* _EXERCISES_
A - List the kinds of taxes against which, according to the text on New Mexico's research and development tax credit, businesses conducting technological experimentation within the state receive substantial relief.
B - In the text on New Mexico's research and development tax credit, below what annual payroll does the refundability provision apply to small businesses?

┌─ SELECTED EXTRACT

Quick Answer: New Mexico R&D Tax Credit

The New Mexico Technology Jobs and Research and Development Tax Credit provides a 5% basic credit (increasing to 10% for rural facilities) on qualified research expenditures. Administered by the Taxation and Revenue Department (TRD), the program aligns with federal IRC § 41 standards for qualified research. Key benefits include a 3-year carryforward and a refundability provision for small businesses with an annual payroll under $5 million.

The New Mexico Taxation and Revenue Department (TRD) serves as the primary administrative and regulatory authority that certifies, audits, and distributes the state’s Technology Jobs and Research and Development Tax Credit to incentivize high-wage, innovation-led economic growth. By translating complex statutory language into actionable fiscal policy, the TRD ensures that businesses conducting technological experimentation within the state receive substantial relief against gross receipts, withholding, and income taxes.

This departmental oversight is a cornerstone of New Mexico’s broader economic development strategy, acting as the bridge between legislative intent and corporate execution. The Taxation and Revenue Department does not merely process forms; it interprets the rigorous “Four-Part Test” for research eligibility, monitors the geographic distribution of tech facilities to encourage rural development, and enforces strict compliance through its Audit and Compliance Division to protect the state’s general fund. Understanding the department’s role requires a deep dive into the Tax Administration Act and the specific nuances of the Technology Jobs and Research and Development Tax Credit Act (NMSA 1978 §§ 7-9F-1 to 7-9F-13).

└─
┌─ RECORDS PROVIDED

DFT results

Formula, Method, Remark, Result
"tetragonal Sn(100) deposited on tetragonal ZnSnAs2(110), coincidence cell 3", r²SCAN+rVV10 with HSE06 band edges, this method failed a lab check: a barrier's change between two metals on one substrate, E_c − E_F at the interface 0.254 eV; E_F − E_v at the interface 0.389 eV
orthorhombic Ru5Si3(010) deposited on cubic RbF(100), r²SCAN+rVV10 with HSE06 band edges, this method failed a lab check: a barrier's change between two metals on one substrate, E_c − E_F at the interface 2.23 eV; E_F − E_v at the interface 5.51 eV
TaN(11-20) [P-6m2] deposited on tetragonal AgAlTe2(101), r²SCAN+rVV10 with HSE06 band edges, this method failed a lab check: a barrier's change between two metals on one substrate, E_c − E_F at the interface 1.11 eV; E_F − E_v at the interface 0.856 eV
tetragonal ZrH2(112) deposited on orthorhombic ZrO2(100), r²SCAN+rVV10 with HSE06 band edges, this method failed a lab check: a barrier's change between two metals on one substrate, E_c − E_F at the interface 1.04 eV; E_F − E_v at the interface 4.46 eV
cubic Nb(110) deposited on trigonal HfS2(0001), r²SCAN+rVV10 with HSE06 band edges, this method failed a lab check: a barrier's change between two metals on one substrate, E_c − E_F at the interface 0.233 eV; E_F − E_v at the interface 1.61 eV
orthorhombic TiSi(001) deposited on rhombohedral KDyS2(10-14), r²SCAN+rVV10 with HSE06 band edges, this method failed a lab check: a barrier's change between two metals on one substrate; 4f levels left out, E_c − E_F at the interface 0.869 eV; E_F − E_v at the interface 2.29 eV
ZnTe(110)–NiSi2 interface, r²SCAN with HSE06 band edges, this method failed a lab check: a barrier's change between two contacts on one III–V crystal; this method failed a lab check: a barrier's change between two nitrides or other such compounds on Si or Ge, E_c − E_F at the interface 1.36 eV; E_F − E_v at the interface 0.596 eV
tetragonal WSi2(110) deposited on cubic CaF2(111), r²SCAN+rVV10 with HSE06 band edges, this method failed a lab check: a barrier's change between two metals on one substrate, E_c − E_F at the interface 3.01 eV; E_F − E_v at the interface 6.48 eV
monolayer WSSe (Se side down) in contact with Cu(100), r²SCAN+rVV10 with HSE06 band edges, "this method failed a lab check: a barrier's change between two contacts, against spectra", E_c − E_F at the interface 0.849 eV; E_F − E_v at the interface 1.08 eV
Im-3m Nb(100) on Pnma NaMgF3(101), r²SCAN+rVV10 with HSE06 band edges, this method failed a lab check: a barrier's change between two metals on one substrate, E_c − E_F at the interface 2.33 eV; E_F − E_v at the interface 7.28 eV
I4/m Ti5Te4(100) on F-43m ScNiSb(110), r²SCAN+rVV10 with HSE06 band edges, this method failed a lab check: a barrier's change between two metals on one substrate, E_c − E_F at the interface 0.258 eV; E_F − E_v at the interface 0.102 eV
Fm-3m TaN(100) on R-3m LaCuO2(01-12), r²SCAN+rVV10 with HSE06 band edges, this method failed a lab check: a barrier's change between two metals on one substrate, E_c − E_F at the interface 0.880 eV; E_F − E_v at the interface 2.94 eV
P41212 Ti5Si4(100) on R3m InSe(0001), r²SCAN+rVV10 with HSE06 band edges, this method failed a lab check: a barrier's change between two metals on one substrate, E_c − E_F at the interface 0.638 eV; E_F − E_v at the interface 0.486 eV
HfSiO4(101) (zircon structure) with a Mo(110) overlayer, r²SCAN+rVV10 with HSE06 band edges, -, E_c − E_F at the interface 2.86 eV
P63/mmc Zr(0001) on R-3m Ba3V2O8(0001), r²SCAN+rVV10 with HSE06 band edges, this method failed a lab check: a barrier's change between two metals on one substrate, E_c − E_F at the interface 0.484 eV; E_F − E_v at the interface 4.86 eV
LiYF4(112) (scheelite structure) with a Mo(110) overlayer, r²SCAN+rVV10 with HSE06 band edges, -, E_c − E_F at the interface 3.84 eV
I41/amd Sn(110) on P21/c SrBiO3(10-1), r²SCAN+rVV10 with HSE06 band edges, this method failed a lab check: a barrier's change between two metals on one substrate, E_c − E_F at the interface 0.202 eV; E_F − E_v at the interface 0.888 eV
CaCO3(10−14) (calcite structure) with an Ag(111) overlayer, r²SCAN+rVV10 with HSE06 band edges, -, E_c − E_F at the interface 3.66 eV
cubic LaPd3(110) deposited on tetragonal LiOH(001), r²SCAN+rVV10 with HSE06 band edges, this method failed a lab check: a barrier's change between two metals on one substrate, E_c − E_F at the interface 1.04 eV; E_F − E_v at the interface 5.15 eV
trigonal Ta2C(0001) deposited on monoclinic CaGa4O7(100), r²SCAN+rVV10 with HSE06 band edges, this method failed a lab check: a barrier's change between two metals on one substrate, E_c − E_F at the interface 0.566 eV; E_F − E_v at the interface 3.92 eV
tetragonal Zr2Ni(110) deposited on hexagonal MoSe2(0001), r²SCAN+rVV10 with HSE06 band edges, this method failed a lab check: a barrier's change between two metals on one substrate, E_c − E_F at the interface 0.473 eV; E_F − E_v at the interface 0.929 eV
monolayer Sb2Te3 in contact with Sb(0001), r²SCAN+rVV10 with HSE06 band edges, "this method failed a lab check: a barrier's change between two contacts, against spectra", E_c − E_F at the interface -0.240 eV; E_F − E_v at the interface 0.974 eV
La2SiO5(−101) (X1 oxyorthosilicate structure) with a Ru(0001) overlayer, r²SCAN+rVV10 with HSE06 band edges, -, E_c − E_F at the interface 2.80 eV
orthorhombic BaAg2(112) deposited on SiC(110) [F-43m], r²SCAN+rVV10 with HSE06 band edges, this method failed a lab check: a barrier's change between two metals on one substrate, E_c − E_F at the interface 0.515 eV; E_F − E_v at the interface 1.71 eV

└─

* _SOLUTIONS TO THE TASKS_
A -
- Gross receipts taxes
- Withholding taxes
- Income taxes

B - $5 million